| SELECTED EXTRACT |

"""

I’m very glad that the book emphasizes steering readers away from the primarily experiential, and I had assumed it would from the endorsements and brief excerpts I had read. I appreciate that the book would appear to be having a significant impact on the prayer life of many people for the good, like my friend, and I hope myself once I read it. I just worry about apparent endorsements of ‘iffy’ people by good people (like yourself), and the effect they can have based on my own experience).
Thanks so much for the interaction, and I pray God uses your book in a powerful way to make us a more prayerful people (and sorry if this is waffly – I’m having to write quickly)…
Angus
7. Renee
June 2, 2009
12:00 PM
Hi Paul,
I have been learning just recently that my whole approach on sharing God with unbelievers is all wrong. I always felt that if I could show people that God was not all that rigid in His demands, not all that demanding in His holiness, that I could more easily entreat them to come see about Him. But God didn’t change with time and God will never change. He is holy, He demands holiness, He is all-inclusive in His salvation and all-exclusive in the means to that salvation.
The point I am trying to make is that, for any author to cite mystics who express a form of “truth” to increase the comfort level for a broader audience, is in fact the wrong approach on sharing God. The gist of the gospel is to save the lost from a life of deceit and ultimately, perdition. Making a broader audience, the saved and the lost, comfortable now by employing quotes from a variety of faiths, may do little to build up the saved and do much to make sure the lost remain lost.
8. David Powlison
June 2, 2009
4:57 PM
I appreciate Tim Challies’ fair-minded review of Paul Miller’s A Praying Life. Along the way Tim rightly notes (and blog commenters, including Paul Miller himself, agree) that the heirs of medieval spirituality lead the unwary into the sloughs of interiority, mysticism, and quietism. By contrast, the Psalms are decidedly extraspective and outloud.
Let me offer another slant on the fact that Miller quotes Thomas Merton as a buttressing authority. Is it OK that Miller quotes Merton and many others – e.g., John of Landsburg, Augustine, Abraham Lincoln, Reinhold Niebuhr, N. T. Wright, C. S. Lewis, the Greek Orthodox Church, Charles Malik, Albert Einstein, etc. – with whom he’d have various points of theological difference? Is it OK that, like Paul in Acts 17, he quotes them “out of context” without offering a critical analysis of the strengths and weakesses of their overall thought-praxis systems? I think Yes.
It comes down to authorial purpose and intended audience. If Miller’s purposes had been scholarly – e.g., along the lines of “A critical analysis of the intuitionist-‘Buddhistic’ cast to medieval spirituality” or “The presence and/or absence of stoic-rationalistic elements in the history of Reformed piety” – he’d have written an entirely different sort of book.

"""

| WHAT IS REQUIRED |
Decide whether each statement below agrees with the blog comments on a book about prayer. For each one, answer yes or no and quote the exact words that settle it.
1. Renee holds that God has changed over time.
2. David Powlison regards the review by Tim Challies as fair-minded.
3. According to David Powlison, the Psalms are extraspective.

| EXTRACTED MATERIAL |
"""

We ran r2SCAN meta-GGA on a Ga atom (bonded to 4 O; 3.57 Å from the defect) at interstitial H (charge -1; as a hydroxyl; nearest metals In at 2.6 Å, Zn at 2.6 Å, Ga at 2.7 Å, Ga at 2.8 Å and In at 3.0 Å) in glassy InGaZnO4 (remark: not checked against measurements; a learned potential made the glass; metals trap two of the electrons, and in HSE06 such forms are almost never as stable as charge +1; includes a lasting rearrangement of the glass; without the cell's charged background, about 0.2 eV higher per unit of positive charge; with the core hole its sign may differ) and found that its Ga 1s XPS binding energy shift (initial-state approximation) referenced to the mean of all Ga sites in the defect-free film is -0.44 eV and its change in the atom's initial-state Ga 1s binding energy on introducing the defect is -0.12 eV.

Task: estimate the HSE06 with r2SCAN's spin-orbit shift result for WTeS on PtSe2.
Answer: computed lower sheet's gap 1.74 eV and computed upper sheet's gap 1.65 eV

Task: estimate the r2SCAN+rVV10 result for Cd (0001)/Mo (111).
Answer: work of separation 2.60 J/m², shortest distance across 2.78 Å and contact potential -0.0431 eV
DFT results

1. monoclinic LaMg9Zn3 (C2/m, monoclinic): r²SCAN K_0 48 GPa
2. monoclinic Ba2AgAl3 (Cm, monoclinic): r²SCAN K_0 34 GPa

{"compound": "CS2", "space_group": "P4_2/mnm, tetragonal", "system": "at 2 GPa", "method": "r²SCAN+D3(BJ)", "lowest zone-center optical phonon frequency (negative if imaginary) [cm⁻¹]": 80.09}
{"compound": "PbSn4HgSe6", "space_group": "P2/m, monoclinic", "method": "v2-sregTM", "DOS within ~0.4 eV of EF [states/eV per atom]": 0.230}
{"compound": "CsHg2InTe4", "space_group": "I222, orthorhombic", "method": "r²SCAN+D3(BJ)", "remark": "doubtful: it includes the strain energy of another functional's geometry", "formation energy [eV per atom]": -0.53}
{"compound": "C4H9NO4Se", "space_group": "Pc, monoclinic", "system": "at 2 GPa", "method": "rVV10", "mean atomic volume [Å³ per atom]": 9.0}
{"compound": "SrLaAg2Si2", "space_group": "Pmma, orthorhombic", "method": "r2SCAN meta-GGA", "formation energy [eV per atom]": -0.50}
{"compound": "Cs4Ag2AsBi", "space_group": "Amm2, orthorhombic", "method": "GGA-PBEsol", "CBM effective mass [m_0]": 0.27}
{"compound": "Pb2Cd2S3Te", "space_group": "Amm2, orthorhombic", "method": "HSE06 hybrid DFT", "CBM effective mass [m_0]": 0.41}
{"compound": "NaClF6", "space_group": "R-3m, rhombohedral", "method": "GGA-PBEsol", "lowest zone-center optical phonon frequency (negative if imaginary) [cm⁻¹]": -104.8}
{"compound": "Ag5PdAl9", "space_group": "R3, rhombohedral", "system": "+2.4% biaxial strain in the (10-10) plane", "method": "PET-OMat-S (machine-learned potential)", "mean atomic volume [Å³ per atom]": 18.2}
{"compound": "Au7Ni2", "space_group": "P-31m, trigonal", "method": "EAM (force field)", "mean atomic volume [Å³ per atom]": 15.8}
{"compound": "In6AsSb5", "space_group": "Pmm2, orthorhombic", "method": "GGA-PBEsol", "formation energy [eV per atom]": -0.08}
{"compound": "Ti8LiPdZn2", "space_group": "I4/mmm, tetragonal", "method": "PET-OMAD-S (machine-learned potential)", "C44 [GPa]": 75.36, "Poisson's ratio (Voigt–Reuss–Hill average)": 0.351, "polycrystalline longitudinal elastic wave velocity vl [km s⁻¹]": 5.276, "shear sound speed (polycrystalline) [km s⁻¹]": 2.527, "Debye temperature from elastic constants [K]": 338.2}
{"compound": "Ru2Pt3Ag3", "space_group": "Pmm2", "method": "GGA-PBEsol", "DOS within ~0.2 eV of EF [states/eV per atom]": 1.282, "spin polarization P close to the Fermi level [%]": -14.09, "largest atomic spin magnetic moment [μ_B]": 1.111}
{"compound": "Sc2SiSe", "space_group": "R-3m, rhombohedral", "system": "+3% uniaxial strain along [11-20]", "method": "r2SCAN meta-GGA", "unit cell dimension c [Å]": 19.20, "D_calc [g/cm³]": 3.893, "mean NN distance [Å]": 2.714, "minimum first-shell distance around Sc [Å]": 2.690, "distance from Sc to its farthest first-shell neighbor [Å]": 2.830, "⟨ε⊥⟩ [%]": -0.781}
{"compound": "FePtAl", "space_group": "P63/mmc", "method": "GGA-PBEsol", "C13 [GPa]": 91.51, "C33 [GPa]": 312.7, "C44 [GPa]": 13.01, "largest atomic spin magnetic moment [μ_B]": 2.587, "Poisson's ratio (Voigt–Reuss–Hill average)": 0.401}
{"compound": "NbV2C2", "space_group": "R-3m, rhombohedral", "method": "PET-OMAD-S (machine-learned potential)", "remark": "without LO-TO splitting", "highest phonon wavenumber at q = 0 (without LO–TO splitting) [cm⁻¹]": 640}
First-principles data

Calculations on Cs2AuBr [Cmcm, #63] with DD-r²SCANH yield a calculated Eg (direct) of 1.885 eV. Calculations on RbAcTe2 [P63/mmc, #194] (using the CsAcTe2 cell parameters) with HSE yield a calculated Eg (direct) of 3.059 eV. With HSE12, we obtain for NaZn2GaO4 [I-42m, #121] (+2% (110) biaxial strain) a calculated Eg (direct) of 3.793 eV. With HSE, we obtain for CsRb2InBr4 [P2/m, #10] (uniaxial [010] strain of +3.6%) a calculated Eg (direct) of 4.085 eV. Calculations on Ba4SrAu2S7O [Cm, #8] (-1.5% (100) biaxial strain) with BLYP yield a calculated Eg (direct) of 0.416 eV. With PBE0, we obtain for BeZn2STe2 [P63mc, #186] a calculated Eg (direct) of 2.137 eV. With r²SCAN0, we obtain for ordered Cd0.25Mg0.75S0.75Se0.25 [Pmm2, #25] a calculated Eg (direct) of 4.473 eV. Calculations on half-Heusler ZrRhBi (using the ZrRhSb cell parameters) with TPSSh yield a calculated Eg (direct) of 2.061 eV. Calculations on Sn2PtS3Se3 [P3m1, #156] (+2.4% [0001] uniaxial strain, lateral dimensions fixed) with HISS yield a calculated Eg (direct) of 2.107 eV. With r²SCAN0, we obtain for NaGaGe [P63/mmc, #194] a calculated Eg (direct) of 1.669 eV. With TASK, we obtain for Zn4SSe2Te [R3m] a calculated Eg (direct) of 1.792 eV. Calculations on ordered Sn0.2Ge0.2Si0.6 [R3m, #160] with HISS yield a calculated Eg (direct) of 0.571 eV. With HSE, we obtain for Rb2AuCuSe2 [C2/m, #12] (uniaxial [100] strain of -1%) a calculated Eg (direct) of 2.396 eV. Calculations on GePtO4 [P2/m, #10] with DD-r²SCANH (remark: doubtful: the step to a band edge, which was taken from another method's bands, may not hold here) yield a calculated Eg (direct) of 1.167 eV. Calculations on Sr3Ti2ZrO9 [P-3m1, #164] (+2.4% (0001) biaxial strain) with HSE03 yield a calculated Eg (direct) of 3.463 eV. With evGW0@r²SCAN, we obtain for Na2SiSeO6 [R3, #146] a calculated Eg (direct) of 6.623 eV. With optB88-vdW, we obtain for MgGaAlO4 [Imma, #74] a calculated Eg (direct) of 4.101 eV. Calculations on Ca2SiTe4 [I-42m, #121] with DSH yield a calculated Eg (direct) of 3.001 eV. With GW (G0W0 from HSE06), we obtain for Ba2GaTaO6 [Fm-3m, #225] a calculated Eg (direct) of 6.074 eV. Calculations on YScCS [P63mc, #186] with r²SCAN yield a calculated Eg (direct) of 0.722 eV. With HSE, we obtain for ordered Mg0.25Cd0.75Se0.5Te0.5 [P3m1, #156] (at a pressure of 8 GPa) a calculated Eg (direct) of 1.618 eV. Calculations on In2TeMoO8 [Cmmm, #65] with HISS yield a calculated Eg (direct) of 2.755 eV and a hole eff. mass (directional harmonic avg.) of 1.142 mₑ. Calculations on BiSbAlS4I [Cm, #8] with Hartree-Fock+SOC yield a calculated Eg (direct) of 6.709 eV. With DD-r²SCANH, we obtain for CaAgRhH6 [F-43m, #216] (uniaxial [001] strain of +1.5%) a calculated Eg (direct) of 5.169 eV.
Calculated properties

| Formula | Space group | System | Functional | Remark | Atomic volume [Å3/atom] | experiment |
|---|---|---|---|---|---|---|
| RhCu2Al4 | Cmmm | - | DFT-r2SCAN | - | 14 | - |
| potassium metatantalate | Pm-3m | -0.75% biaxial strain in the (110) plane | DFT-PBEsol | - | 13 | unstrained KTaO3 (Pm-3m): volume 12.69 Å³/atom (298 K, diffraction) |
| Zr3S4Te2 | P-3m1 | - | DFT (LDA) | - | 23 | - |
| rock-salt SnSe | Fm-3m | - | DFT-PBEsol | - | 26 | volume 27.27 Å³/atom (diffraction) |
| InB3As2SbP | Pm | - | DFT-HSE06 | - | 19 | - |
| scandium orthoniobate | Cmc21 | - | PET-MAD-S 1.6 (machine-learned potential) | - | 13 | - |
| CdMg3S4 | P-43m | -0.75% uniaxial strain along [001] | HSEsol | - | 23 | - |
| Al2Cu2PtIrZr2 | P-4m2 | - | DFT-PBEsol | - | 15 | - |
| lithium hexafluorostannate | P-31m | - | DFT-r2SCAN | - | 11 | - |
| AlGaZr | Pmma | - | PET-MAD-S 1.6 (machine-learned potential) | doubtful: it relaxed to a cell whose proportions differ from the given one's by over 8% | 18 | - |
| GeSi2 | Imma | at 4 GPa | DFT-PBEsol | - | 20 | - |
| SbNbO4 | Cmc21 | - | SevenNet-0 (machine-learned potential) | - | 15 | SbNbO4 (Pna21): volume 13.47 Å³/atom (diffraction) |
| In5Sb3Te3 | Pmm2 | - | DFT-r2SCAN | - | 37 | - |
| Al2CuTi | P4/mmm | - | LAK | - | 15 | - |
| TiZrGe2O8 | C222 | - | GAM | - | 12 | - |
| InYTe2 | R3m | - | DFT-r2SCAN | - | 35 | - |
| HfSnO4 | P-421m | - | r²SCAN+SOC | - | 12 | - |
| Ir2BaSb2 | I4/mmm | - | SCAN+rVV10 | - | 24 | - |
| Sr2NiCuSb2 | P-6m2 | -1.2% biaxial strain in the (0001) plane | DFT (LDA) | - | 24 | - |
| Sc2SeP | R-3m | - | DFT (LDA) | - | 18 | - |
| Hg2Zn2SeTe3 | P-4m2 | - | DFT-r2SCAN | - | 30 | - |
| GaBAs2 | R3m | +1% biaxial strain in the (10-10) plane | DFT-PBEsol | - | 18 | - |
| AgMoFr2Br6 | Fm-3m | - | DFT-PBEsol | - | 31 | - |
| ZnCd3Te4 | Amm2 | -1.5% uniaxial strain along [100] | DFT-PBEsol | - | 32 | - |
Within LAK on r2SCAN geometries, a Ga atom (bonded to 4 O at 1.79 to 1.90 Å) in a-InGaZnO4 (cooling rate 3 K/ps) (quenched structure 3, no defects) (remark: such values missed their lab check; a learned potential made the glass) is found to have a C_Q(⁷¹Ga) of 13.4 MHz.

DFT results

| compound | space group | case | functional | result |
|---|---|---|---|---|
| Heusler NbRu2Al | - | substitutional Mg on the Nb site, site fraction 1/8 | hybrid DFT (HSE06) | density of states within about 0.4 eV of the Fermi energy 0.317 states/eV per atom |
| D022 Pd3In | - | substitutional Sb on the Pd site (site 2 of 2), site fraction 1/24 | DFT-PBEsol | density of states within about 0.4 eV of the Fermi energy 0.480 states/eV per atom |
| Hf3Ge2 | P4/mbm | Mg substituting for Hf (4-fold site), 1 in 18 | DFT-PBEsol | density of states within about 0.4 eV of the Fermi energy 0.567 states/eV per atom |
| tetragonal Sr4PtAg | P4/mmm, #123 | substitutional Hg on the Ag site, site fraction 1/4 | EV93 | density of states within about 0.4 eV of the Fermi energy 0.746 states/eV per atom |
| hexagonal Ru7Rh2Pt | P-6m2, #187 | - | DFT (r2SCAN) | density of states within about 0.4 eV of the Fermi energy 0.960 states/eV per atom |
| tetragonal MnFe2Ni3 | P4/mmm, #123 | - | HISS | density of states within about 0.4 eV of the Fermi energy 0.372 states/eV per atom; spin polarisation near the Fermi level -48.95 %; max. atomic spin moment ms 3.933 μ_B |
| orthorhombic TaTi3Si2Ge2 | Pmm2, #25 | neutral Ta-on-Ge antisite defect (site 1 of 2), 32-atom supercell | DFT (r2SCAN) | density of states within about 0.4 eV of the Fermi energy 0.595 states/eV per atom |
| tetragonal RuCo2NiAl4 | P4/mmm, #123 | neutral Ru vacancy, 32-atom supercell | DFT (LDA) | density of states within about 0.4 eV of the Fermi energy 0.532 states/eV per atom |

"""

| SOLUTION |
1. No: "God didn’t change with time and God will never change."
2. Yes: "I appreciate Tim Challies’ fair-minded review of Paul Miller’s A Praying Life."
3. Yes: "the Psalms are decidedly extraspective and outloud."